Money Matters: Learning How to Price Your Photos to Sell
Grow Your Business, Not Your Inbox
The following excerpt is from The Staff of Entrepreneur Media, Inc. and Jason R. Rich’s book Start Your Own Photography Business. Buy it now from Amazon | Barnes & Noble | Apple Books | IndieBound or click here to buy it directly from us and SAVE 60% on this book when you use code SIDEHUSTLE2021 through 6/20/21.
Determining a feasible pricing structure is one of the most daunting tasks a new photography entrepreneur faces. There’s not a magic formula when deciding how much to charge for your work, but there are some helpful guidelines you can follow.
The proliferation of digital media has made it much harder for photographers to charge for prints in the traditional way. So rather than adopt a “nickel and dime” pricing strategy where you charge for each print of an image (or photo shoot, proofs, photo album, and/or prints), consider charging only for what clients really value — your ability to capture moments.
One way you can capitalize on that is by offering specials on your social media accounts. For example, many family photographers offer “mini sessions” themed to various holidays or times of year via their social media channels. Sign-up is available to social followers only, and the price is a set one — usually a basic sitting fee for a small package of photos.
A photographer’s estimate is usually based on two elements: creative fees and expenses. On the creative side, you need to think about the quality of the image and what value you place on it. Photographer Jerry Clement says his formula for gallery prints includes the cost of production and what he calls an “intrinsic, artistic value,” with some profit margin on top of that. “You also have to take into account the gallery’s commission,” Clement says, “which usually averages 30 to 40 percent.”
You might also want to charge a sitting fee when working with clients. The sitting fee should cover your time as the photographer, editing of images, and, if you offer one, an online gallery of the client’s photos they can share with family and friends.
As part of your fees, factor in labor, supplies, and materials. Will the images be shot on location or in a studio? If you’re operating a studio, take a long, hard look at your local competitors to see what they’re charging for similar services, then start your pricing somewhere in the middle.
Wedding, portrait, and event photographers have an easier time scoping out the competition because it’s easy to stop by and pick up a price list and other information from competitors or simply visit their respective websites. Although it’s simple enough to pick up the phone and call a commercial photographer about their fees, it’s highly unlikely you’ll get a standard rate because fees are usually developed on a project-by-project basis. To cover yourself, be sure to pad your fee a bit to include unexpected issues.
Location shoots are more complex and involve considerations like site logistics, travel, special equipment, lighting equipment, props and additional personnel (e.g., models, assistants, technicians). In addition to the complexity of the project, you also need to consider the number of finished images needed, scheduling and pre- and post-production time.

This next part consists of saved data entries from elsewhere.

Calculated properties

Task: estimate the r2SCAN+rVV10 with HSE06 band edges result for an Au (100)/KNbO3 (010) stack, lattice match 3 (remark: this method failed a lab check: a barrier's change between two metals on one substrate).
Answer: n-type Schottky barrier 0.0361 eV and p-type Schottky barrier 3.25 eV

Task: estimate the r2SCAN+rVV10 with HSE06 band edges result for the Bi (0001)–AlF3 (10−10) interface.
Answer: n-type Schottky barrier 2.04 eV

Q: What does r2SCAN+rVV10 with HSE06 band edges give for a HoS (100)/InGaP2 (100) [zincblende (110)] stack (remark: this method failed a lab check: a barrier's change between two metals on one substrate; 4f levels left out)?
A: The n-type Schottky barrier is 1.16 eV and the p-type Schottky barrier is 0.623 eV.

Q: What does r2SCAN+rVV10 with HSE06 band edges give for a NbO (110)/CaMg2Bi2 (0001) stack (remark: this method failed a lab check: a barrier's change between two metals on one substrate)?
A: The n-type Schottky barrier is 0.391 eV.

Q: What does r2SCAN with HSE06 band edges give for the InAs (001)–Ru interface (remark: this method failed a lab check: a barrier's change between two contacts on one III–V crystal; this method failed a lab check: a barrier's change between two nitrides or other such compounds on Si or Ge)?
A: The n-type Schottky barrier is -0.328 eV and the p-type Schottky barrier is 0.577 eV.

Task: estimate the r2SCAN with hybrid band edges result for the Ca0.6Zr0.4O1.4/GaN interface (remark: a learned potential made the glass; this method failed a lab check: barrier for electrons).
Answer: CBO (Ca0.6Zr0.4O1.4 relative to GaN) 1.89 eV

Q: What does r2SCAN+rVV10 with HSE06 band edges give for a TiW (110) [bcc (110)]/Ca3SiO (001) stack (remark: this method failed a lab check: a barrier's change between two metals on one substrate)?
A: The n-type Schottky barrier is 0.481 eV and the p-type Schottky barrier is 0.0724 eV.

Q: What does r2SCAN+rVV10 with HSE06 band edges give for Fm-3m Ag(111) on R-3m B(10-11) (remark: this method failed a lab check: a barrier's change between two metals on one substrate)?
A: The n-type Schottky barrier is 1.68 eV and the p-type Schottky barrier is 0.370 eV.

Task: estimate the r2SCAN+rVV10 with HSE06 band edges result for Cmcm TiSi2(010) on Fm-3m Na2Se(110), fit 2 (remark: this method failed a lab check: a barrier's change between two metals on one substrate).
Answer: n-type Schottky barrier 0.357 eV and p-type Schottky barrier 2.59 eV

Task: estimate the r2SCAN+rVV10 with HSE06 band edges result for P42/nmc Nb4O5(100) on I-42d CuAlS2(101) (remark: this method failed a lab check: a barrier's change between two metals on one substrate).
Answer: n-type Schottky barrier 1.55 eV and p-type Schottky barrier 1.59 eV

Q: What does r2SCAN+rVV10 with HSE06 band edges give for the Td-WTe2/ML GeS contact (remark: this method failed a lab check: a barrier's change between two contacts, against spectra)?
A: The n-type Schottky barrier is 1.58 eV and the p-type Schottky barrier is 0.824 eV.

Q: What does r2SCAN+rVV10 with HSE06 band edges give for a TaMoN (001)/cubic CdS (100) stack (remark: this method failed a lab check: a barrier's change between two metals on one substrate)?
A: The n-type Schottky barrier is -0.467 eV and the p-type Schottky barrier is 2.58 eV.

Task: estimate the r2SCAN+rVV10 with HSE06 band edges result for a NdZn (100)/Zr3GeO8 (001) stack (remark: this method failed a lab check: a barrier's change between two metals on one substrate; 4f levels left out).
Answer: n-type Schottky barrier 0.562 eV and p-type Schottky barrier 5.15 eV

Task: estimate the r2SCAN+rVV10 with HSE06 band edges result for a Mn2Au (110)/RbSmSe2 (10-14) stack (remark: this method failed a lab check: a barrier's change between two metals on one substrate; 4f levels left out).
Answer: n-type Schottky barrier 0.620 eV and p-type Schottky barrier 1.89 eV

Q: What does r2SCAN+rVV10 with HSE06 band edges give for a TbTe (100)/tetragonal PbTiO3 (210) stack (remark: this method failed a lab check: a barrier's change between two metals on one substrate; 4f levels left out)?
A: The n-type Schottky barrier is 0.145 eV and the p-type Schottky barrier is 2.71 eV.

Task: estimate the r2SCAN+rVV10 with HSE06 band edges result for a HoRh (110)/RbCl (100) stack, lattice match 2 (remark: this method failed a lab check: a barrier's change between two metals on one substrate; 4f levels left out).
Answer: n-type Schottky barrier 1.02 eV and p-type Schottky barrier 5.27 eV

Pre-production responsibilities may include client meetings, site location and/or visits, and set arrangements. After the shoot is over, post-production tasks may consist of restoring a site to its original state, returning props and equipment, and more client meetings — along with image editing, selecting and finalizing the images.

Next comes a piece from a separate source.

DFT results

According to GGA-PBEsol, N substituting for O in alpha-quartz SiO2 (P3221) (1 in 18) has a calculated widest gap near the Fermi level of 4.088 eV and a calculated gap between filled and empty levels of 0.745 eV. Measurements on undoped SiO2 (quartz, P3121) find a band gap of 9.0 eV (approximate). At the r2SCAN meta-GGA level, a beryllium substitutional on gallium (site 1 of 3) in Ga3In2AsN4 (P1) (1 in 9) shows a calculated widest gap near the Fermi level of 0.447 eV and a calculated gap between filled and empty levels of 0.060 eV. According to r2SCAN meta-GGA, a tantalum substitutional on zirconium in ZrO2 (P42/nmc) (25% Ta) has a calculated widest gap near the Fermi level of 3.762 eV and a calculated gap between filled and empty levels of 0.000 eV. Experimentally, undoped ZrO2 (tetragonal, P42/nmc) has a band gap of 5.8 eV. At the PBE0 level, Hf4Ti2SiGeO16 (P-4m2) shows a calculated widest gap near the Fermi level of 6.404 eV and a calculated gap between filled and empty levels of 6.404 eV. According to DFT-LDA, Ge substituting for Ga in Sc3GaN4 (R-3m) (1 in 4) has a calculated widest gap near the Fermi level of 0.337 eV and a calculated gap between filled and empty levels of 0.000 eV. At the GGA-PBE level, a neutral Ge vacancy in Ge2SiN4 (I-42d) (28-atom cell) shows a calculated widest gap near the Fermi level of 1.820 eV and a calculated gap between filled and empty levels of 0.000 eV. According to HSE06 hybrid DFT, a neutral oxygen-site vacancy (next to 4 Mg and 2 Zn) in ordered Mg0.75Zn0.25O (Pm-3m) (32-atom cell) has a calculated widest gap near the Fermi level of 3.147 eV and a calculated gap between filled and empty levels of 3.147 eV. According to HSE06@PBE, a silver substitutional on silicon in ordered Ge0.5Si0.5O2 (P21/c) (1 in 6) has a calculated widest gap near the Fermi level of 2.384 eV, a calculated gap between filled and empty levels of 1.551 eV, a net spin moment of the cell of 1 μB and a largest spin moment on one atom of 0.382 μB. At the PBEsol+D3 level, a carbon substitutional on nitrogen (next to 2 Al and 2 Ga) in Al2GaN3 (P2) (1 in 12) shows a calculated widest gap near the Fermi level of 2.514 eV and a calculated gap between filled and empty levels of 0.000 eV. When Al2GaN3 (alloy, P63mc) is measured, the band gap is 4.87 eV (film, optical transmittance and reflectance). According to PBE0@PBE, HfZrSi2O8 (I-4m2) has a calculated widest gap near the Fermi level of 7.564 eV and a calculated gap between filled and empty levels of 7.564 eV. According to r2SCAN meta-GGA, a neutral oxygen-site vacancy (site 2 of 3) in Al2O3 (R3m) (35-atom cell) has a calculated widest gap near the Fermi level of 3.746 eV and a calculated gap between filled and empty levels of 3.746 eV. In the lab, undoped Al2O3 (phase not stated) shows a band gap of 8.7 eV (approximate value). According to r2SCAN meta-GGA, a chlorine substitutional on sulfur (site 1 of 4) in Zn3Cd3S4Se2 (P3m1) (1 in 12) has a calculated widest gap near the Fermi level of 1.422 eV and a calculated gap between filled and empty levels of 0.000 eV. According to PBEsol+D3(BJ), SrH4O3 (Pmc21) has a calculated widest gap near the Fermi level of 4.337 eV and a calculated gap between filled and empty levels of 4.337 eV. According to DFT-LDA, a carbon substitutional on nitrogen (site 3 of 6) in AlB5N6 (Cm) (1 in 24) has a calculated widest gap near the Fermi level of 4.274 eV and a calculated gap between filled and empty levels of 0.000 eV. At the rVV10 level, a zinc substitutional on scandium in Ge2Sc2Te5 (P-3m1) (1 in 8) shows a calculated widest gap near the Fermi level of 0.568 eV and a calculated gap between filled and empty levels of 0.000 eV. According to vdW-DF-C09, ZnSiN2 (R3m) has a calculated widest gap near the Fermi level of 0.799 eV and a calculated gap between filled and empty levels of 0.799 eV. According to PBEsol+D3(BJ), ordered Ge0.75Si0.25O2 (Cmmm) has a calculated widest gap near the Fermi level of 2.136 eV and a calculated gap between filled and empty levels of 2.136 eV. At the HSE06@PBE level, Hf2Pt2S7Se (P1) shows a calculated widest gap near the Fermi level of 1.188 eV and a calculated gap between filled and empty levels of 1.188 eV. At the r2SCAN meta-GGA level, an indium substitutional on cadmium in ordered Mg0.75Cd0.25S (R3m) (under -1.5% of biaxial strain in the (111) plane, 1 in 4) shows a calculated widest gap near the Fermi level of 2.580 eV and a calculated gap between filled and empty levels of 0.000 eV. According to HSE06@PBE, a neutral sulfur-site vacancy (site 3 of 4) in ordered Mo0.75W0.25S2 (Imm2) (24-atom cell) has a calculated widest gap near the Fermi level of 0.783 eV and a calculated gap between filled and empty levels of 0.783 eV. According to HSEsol, In2Sc2Cd2O7N (R3m) (far pair) (remark: doubtful) has a calculated widest gap near the Fermi level of 0.361 eV. At the HSE06@PBE level, neutral antisite phosphorus on the aluminum sublattice (next to 1 P and 3 Sb) in ordered AlP0.5Sb0.5 (R3m) (28-atom cell) (remark: doubtful) shows a calculated widest gap near the Fermi level of 0.636 eV. At the PBE+D3(BJ) level, S substituting for P (3-fold site) in GaB3N2P2 (Cm) (1 in 8) shows a calculated widest gap near the Fermi level of 0.455 eV and a calculated gap between filled and empty levels of 0.000 eV. According to rev-vdW-DF2, PtK2C2 (P-3m1) has a calculated widest gap near the Fermi level of 0.899 eV and a calculated gap between filled and empty levels of 0.899 eV. At the GGA-PBEsol level, a neutral nitrogen-site vacancy (next to 1 Ge and 2 Si) in ordered Ge0.5Si2.5N4 (I-4) (28-atom cell) shows a calculated widest gap near the Fermi level of 1.253 eV and a calculated gap between filled and empty levels of 0.161 eV. According to PBE+D3, NiAs-type MgTe (P63/mmc) has a calculated widest gap near the Fermi level of 0.834 eV and a calculated gap between filled and empty levels of 0.834 eV. Experimentally, MgTe (phase not stated) has a band gap of 3.6 eV. According to GGA-PBE, a neutral antimony-site vacancy in LiSbSe2 (R-3m) (28-atom cell) has a calculated widest gap near the Fermi level of 1.089 eV and a calculated gap between filled and empty levels of 0.000 eV. At the LAK level, a phosphorus substitutional on sulfur in a sheet of InS (25% P) shows a calculated widest gap near the Fermi level of 0.947 eV and a calculated gap between filled and empty levels of 0.229 eV. According to GGA-PBEsol, a sulfur substitutional on bromine (next to 8 Br, 1 Ce and 2 La) in CeLaBr6 (P-6) (16.7% S) (remark: doubtful) has a calculated widest gap near the Fermi level of 1.401 eV. According to r2SCAN meta-GGA, neutral antisite gallium on the aluminum sublattice in ordered Ga0.75Al0.25N (C2/m) (32-atom cell) has a calculated widest gap near the Fermi level of 1.701 eV and a calculated gap between filled and empty levels of 1.701 eV. Experiment gives Ga0.75Al0.25N (alloy) an optical gap of 4.2 eV (film, nanostructure, 10 K, approximate absorption edge, waveguide layer in GaN quantum dot heterostructure, photoluminescence excitation). At the GGA-PBE level, a neutral Li interstitial in Li3AsO4 (Pmn21) (32-atom cell) shows a calculated widest gap near the Fermi level of 4.301 eV and a calculated gap between filled and empty levels of 0.000 eV. At the GGA-PBE level, a neutral silicon-site vacancy (site 3 of 5) in GeSi5 (P2/m) (24-atom cell) (remark: doubtful: the cell, or its vacuum, may be too small for this result) shows a calculated widest gap near the Fermi level of 0.352 eV and a calculated gap between filled and empty levels of 0.352 eV.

Many commercial or location photographers charge day or half-day rates, with fees adjusted to weekly for long-term shoots or hourly for shorter projects. Don’t forget to add overtime (hourly rate plus 50 percent) for days that go longer than eight hours or for weekend assignments.
Whenever in doubt, use the industry standards found through different photography associations and organizations, like American Society for Media Photographers (ASMP) or Professional Photographers of America (PPA). Local chapters have monthly meetings where members can network and learn a wealth of information, including local marketing and industry standards.
The other part of the pricing equation is expenses. Many photographers — especially in the beginning — try to absorb minor expenses, like supplies, postage and basic camera gear. But these little things quickly add up and chip away at your profits. Your fee structure should cover these incidentals. For example, if you decide $50 is a fair hourly rate, charge $75. Then use the hourly charge to calculate daily and weekly rates.
Overhead should also be a calculated expense that includes rent, utilities, insurance, gas, mileage, and anything else that you’re not billing clients separately for. Big ticket expenses for individual assignments, like travel, equipment, or personnel, should be billed separately, depending on your — or the client’s — preferences.
And don’t forget to include your own salary in your cost of doing business — if you do, then you’ve made a grave business error. Pay yourself first, then consider the rest of your costs as overhead. Ultimately, if your business can’t cover its payroll and expenses, you’ll need to charge more for your work, find other ways to increase revenue and/or cut costs.
After factoring your costs into your pricing structure, find ways to reduce those costs and increase profits. Monitor your progress each month by using profit and loss reports, which your bookkeeping or accounting software should allow you to generate with ease if you’re using it correctly.
If you want to become successful and grow your business, you’re going to have to handle tasks you don’t like, including bookkeeping and accounting. Many photographers think of themselves as “creative types” who don’t deal with numbers. However, if you don’t understand the finances related to your business and maintain proper records using accounting or bookkeeping software, you’ll quickly find yourself in financial crisis.